The fate of an African-American community activist in Michigan, Rev. Edward Pinkney, is at the center of a broiling political dispute about how much sway the powerful Whirlpool corporation has in Benton Harbor, the poor predominantly Black town that is home to the international appliance conglomerate.
On Monday, Pinkney was sentenced to serve up to 10 years in prison. His offense? Allegedly altering a handful of dates on a petition to recall the town’s mayor, James Hightower.
Pinkney, a member of the Michigan Green Party who has run for Congress on the Green line, loudly claimed that the mayor was too closely aligned with Whirlpool and that the mayor refused to make the company pay its fair share for city services and employees in the high-poverty town, which is 90 percent Black.

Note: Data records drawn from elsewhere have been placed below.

# Machine-learning estimates for possibly hypothetical materials

ML-r2SCAN on a learned potential's paths run on F8K7Rb [F-43m], interstitial F diffusion, ion charge: -1, path: the easiest finished: diffusion barrier = 0.3 eV
ML-r2SCAN on a learned potential's paths run on As2LaRu2 [I4/mmm], La vacancy diffusion, path: the easiest finished: diffusion barrier = 2.6 eV
ML-r2SCAN on a learned potential's paths run on AgBr6Cu2 [C2/m], Ag vacancy diffusion, path: the easiest finished: diffusion barrier = 0.8 eV
ML-r2SCAN on a learned potential's paths run on N8W5 [P6_3/mmc], N vacancy diffusion, path: the easiest finished: diffusion barrier = 2.9 eV
ML-r2SCAN on a learned potential's paths run on AlGeO6Pa [P-31c], interstitial Pa diffusion, ion charge: 3, path: the easiest finished: diffusion barrier = 2.5 eV
ML-HSE06 on a learned potential's paths run on Ba2N4SrW [Fddd], Sr vacancy diffusion, ion charge: 2, path: the easiest finished: diffusion barrier = 2.2 eV
ML-r2SCAN on a learned potential's paths run on O21Si8Sr5 [C2/c], Sr vacancy diffusion, ion charge: 2, path: the easiest finished: diffusion barrier = 1.6 eV
ML-r2SCAN on a learned potential's paths run on Cu4HgP10 [R3m], Cu vacancy diffusion, ion charge: 1, path: the easiest finished: diffusion barrier = 1.1 eV
ML-HSE06 on a learned potential's paths run on MgBi2O6 [P-31m], Mg migration by the vacancy mechanism, charge: 2, path: the easiest finished: diffusion barrier = 2.2 eV
ML-r2SCAN on a learned potential's paths run on titanium arsenide [P-6m2], As vacancy diffusion, path: the easiest finished: diffusion barrier = 1.9 eV
ML-r2SCAN+rVV10 on a learned potential's paths run on KC6O3MoH2Cl2 [P-1], interstitial K diffusion, ion charge: 1, path: the easiest finished: diffusion barrier = 0.6 eV
ML-r2SCAN on a learned potential's paths run on zinc diarsenide [Pna2_1], Zn vacancy diffusion, ion charge: 2, path: the easiest finished: diffusion barrier = 1.2 eV
ML-r2SCAN+rVV10 on a learned potential's paths run on Rb3SSe2 [P-62m], interstitial Rb diffusion, ion charge: 2, path: the easiest finished: diffusion barrier = 0.3 eV
ML-r2SCAN on a learned potential's paths run on AlGaO3 [P6_3/mmc], interstitial Al diffusion, ion charge: 2, path: the easiest finished: diffusion barrier = 1.4 eV
ML-r2SCAN on a learned potential's paths run on GeLaN5Si2 [Aea2], La vacancy diffusion, ion charge: 3, path: the easiest finished: diffusion barrier = 3.1 eV
ML-r2SCAN+rVV10 on a learned potential's paths run on O [P63/mmc], O migration by the vacancy mechanism, path: the easiest finished: diffusion barrier = 0.6 eV
ML-HSE06 on a learned potential's paths run on CaGeLa2O6 [R-3], interstitial Ca diffusion, ion charge: 2, path: the easiest finished: diffusion barrier = 0.3 eV
ML-r2SCAN on a learned potential's paths run on Ca2Al2O5 [Pmna], Ca migration by the vacancy mechanism, charge: 2, path: the easiest finished: diffusion barrier = 1.4 eV
ML-r2SCAN+rVV10 on a learned potential's paths run on Cs2HgBr3Cl [Immm], Cl migration by the vacancy mechanism, charge: -1, path: the easiest finished: diffusion barrier = 0.5 eV
ML-r2SCAN on a learned potential's paths run on GeMgO5Zr [P-1], interstitial Mg diffusion, ion charge: 2, path: the easiest finished: diffusion barrier = 0.9 eV
ML-r2SCAN on a learned potential's paths run on AgFe2O8Sc [I-4m2], Ag vacancy diffusion, ion charge: 1, path: the easiest finished: diffusion barrier = 1.7 eV
ML-HSE06 on a learned potential's paths run on Al4CaCu8O16Sc3 [P2_13], Al vacancy diffusion, ion charge: 3, path: the easiest finished: diffusion barrier = 2.0 eV
ML-r2SCAN on a learned potential's paths run on Bi2Y [P6/mmm], Bi vacancy diffusion, path: the easiest finished: diffusion barrier = 0.3 eV
ML-r2SCAN on a learned potential's paths run on Co2Ga [I4/mcm], Co vacancy diffusion, path: the easiest finished: diffusion barrier = 1.0 eV
ML-HSE06 on a learned potential's paths run on zinc ferrite [P2_1/m], Fe vacancy diffusion, ion charge: 2, path: the easiest finished: diffusion barrier = 1.1 eV
ML-r2SCAN on a learned potential's paths run on Ga2GdLi3Mg [P-3], Ga vacancy diffusion, path: the easiest finished: diffusion barrier = 1.3 eV
ML-r2SCAN on a learned potential's paths run on C5Ga4Nb2 [R-3m], Ga vacancy diffusion, path: the easiest finished: diffusion barrier = 1.3 eV
ML-r2SCAN on a learned potential's paths run on Mn3OY5 [P6_3/mcm], interstitial O diffusion, path: the easiest finished: diffusion barrier = 1.2 eV
ML-r2SCAN on a learned potential's paths run on SrCO3 [P21/m], O migration by the vacancy mechanism, charge: -2, path: the easiest finished: diffusion barrier = 0.5 eV
ML-HSE06 on a learned potential's paths run on BaO5Sn2 [C2/c], Ba vacancy diffusion, ion charge: 2, path: the easiest finished: diffusion barrier = 2.9 eV
ML-r2SCAN on a learned potential's paths run on LaScGaN3 [Cc], N migration by the vacancy mechanism, charge: -3, path: the easiest finished: diffusion barrier = 1.2 eV
ML-r2SCAN on a learned potential's paths run on cubic pyrochlore calcium pyrotantalate, Ca vacancy diffusion, ion charge: 2, path: the easiest finished: diffusion barrier = 2.1 eV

Pinkney and his supporters accused the mayor of instead agreeing to a $3.2 million loan that the residents of Benton Harbor, one of the poorest cities per capita in the United States, would have to repay—while Whirlpool pays absolutely no income taxes to the federal government or to Michigan.
Pinkney’s supporters say altering a petition document should have been a misdemeanor offense, not a felony—and there was no evidence to support the charge because no signatures were forged and all signatories testified that they signed willingly on the correct day. During Pinkney’s trial, a forensics expert for the prosecution testified that there was no way to determine who changed the handful of dates. Still, the all-white jury accepted the prosecutor’s contention that no direct evidence was required; the prosecution told the jury they only had to “believe” that Pinkney was motivated to cheat and that he “could” have changed the dates while circulating the petitions.
“Rev. Pinkney was accused of writing and changing my date on a petition when, in fact, I wrote my own date and changed it after realizing I had put the wrong date down,” Mary Alice Adams, a Benton Harbor commissioner, said.
But Pinkney was convicted anyway. His supporters from the Green Party claim it is yet another example of prominent African-American leaders being taken down by a powerful, racist system when they begin to pose a threat to the system—in this case the $19 billion Fortune 500 company, Whirlpool.
As part of the public campaign against Pinkney, his detractors point to his criminal record, which included serving time in prison on five voter fraud charges. A report on a local television station, detailing Pinkney’s “long criminal past,” told viewers that in 1990, Pinkney pleaded guilty to theft in St. Louis, Missouri and served one-year probation and also in 1990 in Oakland, Calif., he was sentenced to 25 days in jail and three years probation for assault with a dangerous weapon. The report went on to list him pleading guilty in 1991 in Kalamazoo, Mich., to false statement of financial condition and in 1999 in Benton Township pleading guilty to embezzlement, spending 14 months in prison and 2 years on parole.
In his defense, Pinkney says he was set up in 2006 during an attempt to recall a city commissioner. He told the Green Party website that he was convicted of possessing four absentee ballots, but pointed out that the women who fingered him—all members of a family—mysteriously avoided jail time for the multiple criminal charges they were facing, including a drive-by shooting and kidnapping.
“I’m not angry with them for doing that,” Pinkney said. “It’s a deal that’s hard to pass up.”
“It’s a modern day lynching,” Adams, the Benton Harbor commissioner, told the Green Party of his latest conviction. “After hearing the ‘evidence’ it would seem that the decision was made before the trial began. They are looking at Michigan as a glove for dictatorship. And the predominantly Black communities are the test tubes. When you stand up against the largest manufacturer of appliances in the world, of course there will be a backlash.”